Radial motions and radial gas flows in local spiral galaxies

TL;DR

This study measures radial gas motions in 54 local spiral galaxies, finding small inflow/outflow velocities that are insufficient to sustain star formation, indicating other processes likely contribute to galaxy growth.

Contribution

It provides detailed measurements of radial gas flows in local spirals, showing that these flows are generally weak and unlikely to sustain star formation alone.

Findings

Radial velocities are mostly a few km/s, with slight preference for inflow.

Mass flow rates are less than 1 M_sun/yr, averaging 0.3 M_sun/yr outside the optical disk.

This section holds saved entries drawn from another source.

First-principles data

We ran PBEsol ΔSCF on r²SCAN+rVV10 geometries on a C atom (bonded to 3 H and Ga) of intact adsorbed GaMe on bare Cu(111) (coverage 1.14 per nm²) (remark: its lab check passed, but had no case like this; the hole is probably overscreened in this small cell) and found that its Fermi-referenced C 1s XPS binding energy calibrated to a single measured peak is 283.94 eV.

When the reaction O-H* + HfCl4 → O-HfCl3* + HCl at a full inhibitor layer of butylphosphonic acid (bound by BuPO3H2 + OH* → PC4H10O3* + H2O; 3.3 per nm²) on amorphous HfO2 surface with an OH density of 6.7 nm⁻² (1.19 nm² supercell, gas pressure 10 Pa) is calculated with transition-state theory on ωB97M-V//r²SCAN+rVV10 (remark: not checked against measurements; one patch of a glass that a learned potential made; the top may be a constrained point on the way into the layer; with estimated vibrations), the log10 k_fwd (k_fwd in s⁻¹, adsorbed reactant) at 250 °C is 3.5.

We ran HSE06 ΔSCF on r²SCAN geometries on Sn_Si–B_Si in elemental silicon (charge -1, atom: Sn with 1 B at 2.29 Å and 3 Si at 2.56 Å, part of the defect) (remark: such values missed their lab check, which had only other elements; one k-point can split like atoms by about 0.3 eV) and found that its Sn 3d XPS chemical shift vs. Sn on the Si site (q = 0) is -0.40 eV.

When the gas-phase reaction cyclo[C(CH3)(SiI3)CHCHCHCH] → cyclo[C(CH2)CHCHCHCH] + SiHI3 is calculated with transition-state theory on r²SCAN-D4//PBE0-D3(BJ) with Lindemann falloff (remark: the same calculation in ωB97M-V missed its lab check on main-group rates), the log10(k/s⁻¹) at 300 °C and 100 Pa N2 is -13.8.

We ran RPBE//rev-vdW-DF2 on CH3C(CH2)(CH3)N* dissociation into CH3C(CH2)CH3* and N* on the N-terminated ε-TaN(10-11) surface (remark: not checked against measurements) and found that its reaction energy at infinite separation of the adsorbed species is -0.23 eV.

When a cell of 16 TiO2 units in the α-PbO2 structure with 1 Ti exchanged for Al and 1 O for Cl (minimum-energy configuration among those examined, symmetry P1, at zero applied stress) is calculated with r²SCAN+rVV10 (remark: not checked against measurements; the α-PbO2-type cell's phonons weren't tested), the min. lattice const. is 4.563 angstrom, the middle value of the three lattice constants is 4.900 angstrom, the max(a, b, c) is 5.526 angstrom, the cell volume divided by the number of formula units is 30.87 Å^3 and the largest deviation of an atom from its ideal position is 0.38 angstrom.

When CHNH adsorbed on Si-terminated ZrSi2(021) (axes c < a < b) is calculated with r²SCAN+rVV10//rev-vdW-DF2 (remark: the same calculation in rev-vdW-DF2 missed its lab check), the formation energy (gas-phase references: CH4, NH3, H2) is 1.14 eV.

We ran LDA on Pca2₁ ZrO2 ((011) epitaxial film, in-plane biaxial strain -2%) (remark: not checked against measurements) and found that its calculated electronic band gap is 3.95 eV.

We ran harmonic transition-state theory on rev-vdW-DF2 on the dissociation of adsorbed Si2H6 into adsorbed SiH3SiH2 and H on Si/Ti-terminated C54 TiSi2(131) (a < b < c setting) (remark: this method missed its lab check on barriers) and found that its log10 of the forward rate constant in s⁻¹ at 200 °C is 13.0, its log10 of the forward rate constant in s⁻¹ at 300 °C is 13.0, its log10 of the forward rate constant in s⁻¹ at 400 °C is 13.0 and its common logarithm of the reaction probability per molecule striking the surface from the gas at 300 °C is 0.0.

When the reaction GeH4(g) → GeH3* + H* (dissociative adsorption; GeH3 goes to the Ge atom and H to the Sn atom) at the two atoms of one dimer (bare Ge and bare Sn) on hydrogen-passivated (2×1) reconstruction of the germanium (001) surface, outside the reaction site (cell cross-section 2.56 nm² parallel to the surface) is calculated with HSE06-D3(BJ)//r²SCAN+rVV10 (remark: not checked against measurements; other bonds change too; the product isn't quite the equation's), the ΔE_rxn from the separated reactants to the product is -0.14 eV.

When the gas-phase reaction SnH3(iBu) → SnH2 + isobutane is calculated with PBE0-D3(BJ) (remark: not checked against measurements), the ΔH‡ (298 K), one step is 215.1 kJ mol⁻¹ and the ΔS^‡ for one step at 298 K, 1 bar is 3 J/(mol K).

When the reaction MoO2Cl2 → MoO2Cl* + Cl* at a full inhibitor layer of methanesulfonic acid (bound by MeSO3H → CH3SO3* + ½ H2; 5.9 per nm²) on pristine Mo(110) (1.54 nm² supercell, gas pressure 10 Pa) is calculated with transition-state theory on rev-vdW-DF2//r²SCAN+rVV10 (remark: not checked against measurements; from a constrained structure, not a true saddle; the inhibitors move aside, over an unknown barrier; the top may be a constrained point on the way into the layer; with estimated vibrations), the log10 k_fwd (k_fwd in s⁻¹, adsorbed reactant) at 400 °C is 3.9.

We ran HSE06 on Mg on Ga's site near the interface of amorphous SiO2 on amorphous InGaZnO4 (model 2) (3.9 Å into the amorphous InGaZnO4 from interface 1) (remark: one site in one model; this method missed its lab check) and found that its ε(+1/-1) − E_VBM, a-InGaZnO4 is 1.38 eV.

When Ti5Ge3 (space group P63/mcm) (r2SCAN structure) is calculated with HSE06 + Boltzmann transport with a constant mean free path (remark: the same calculation in r2SCAN missed its lab check), the apparent carrier concentration from the magnitude of the mean Hall coefficient at 295 K is 1.16 ×10²² cm⁻³ and the μ_H(295 K) per nm of mean free path is 2.13 cm² V⁻¹ s⁻¹.

When bis(diethylamino)silane adsorbed on a full inhibitor layer of (dimethylamino)trimethylsilane (bound by SiMe3(NMe2) → SiC5H14N* + ½ H2; 2.0 per nm²), less one molecule per cell, on bare W(110) (1.48 nm² cell) is calculated with transition-state theory on rev-vdW-DF2//r²SCAN+rVV10 (remark: not checked against measurements; with estimated vibrations), the Arrhenius E_des for intact molecular desorption at 250 °C is 3.21 eV, the log10 of the molecular desorption rate constant in s⁻¹ at 150 °C is -17.8, the log10 of the molecular desorption rate constant in s⁻¹ at 250 °C is -10.5 and the log10 of the molecular desorption rate constant in s⁻¹ at 350 °C is -5.5.

When cleavage on the (0001) plane of MoP (space group P-6m2) (WC-type structure, with a stepped cut in a cell of 3.24 × 5.60 Å) is calculated with RPBE on rescaled r²SCAN geometries (remark: not checked against measurements), the relaxed cleavage energy (sum over both faces, most stable structure found in r2SCAN) is 4.32 J/m^2.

First-principles data

| crystal | theory | remark | barrier height from the separately adsorbed reactants [eV] |
|---|---|---|---|
| reaction Ru(CH3)Cl3* + H* → RuCl3* + CH4* on the Ru(0001) surface | rev-vdW-DF2 | this method missed its lab check; the saddle is only one stage's, and another may be higher; DFT didn't follow the whole path | 0.66 |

Inflow rates are 5-10 times smaller than star formation rates.

Abstract

We determine radial velocities and mass flow rates in a sample of 54 local spiral galaxies by modelling high-resolution and high-sensitivity data of the atomic hydrogen emission line. We found that, although radial inflow motions seem to be slightly preferred over outflow motions, their magnitude is generally small. Most galaxies show radial flows of only a few km/s throughout their HI disks, either inwards or outwards, without any clear increase in magnitude in the outermost regions, as we would expect for continuous radial accretion. Gas mass flow rates for most galaxies are less than 1 M$_\odot$/yr. Over the entire sample, we estimated an average inflow rate of 0.3 M$_\odot$/yr outside the optical disk and of 0.1 M$_\odot$/yr in the outskirts of the HI disks. These inflow rates are about 5-10 times smaller than the average star formation rate of 1.4 M$_\odot$/yr. Our study suggests that there is no clear evidence for systematic radial accretion inflows that alone could feed and sustain the star formation process in the inner regions of local spiral galaxies at its current rate.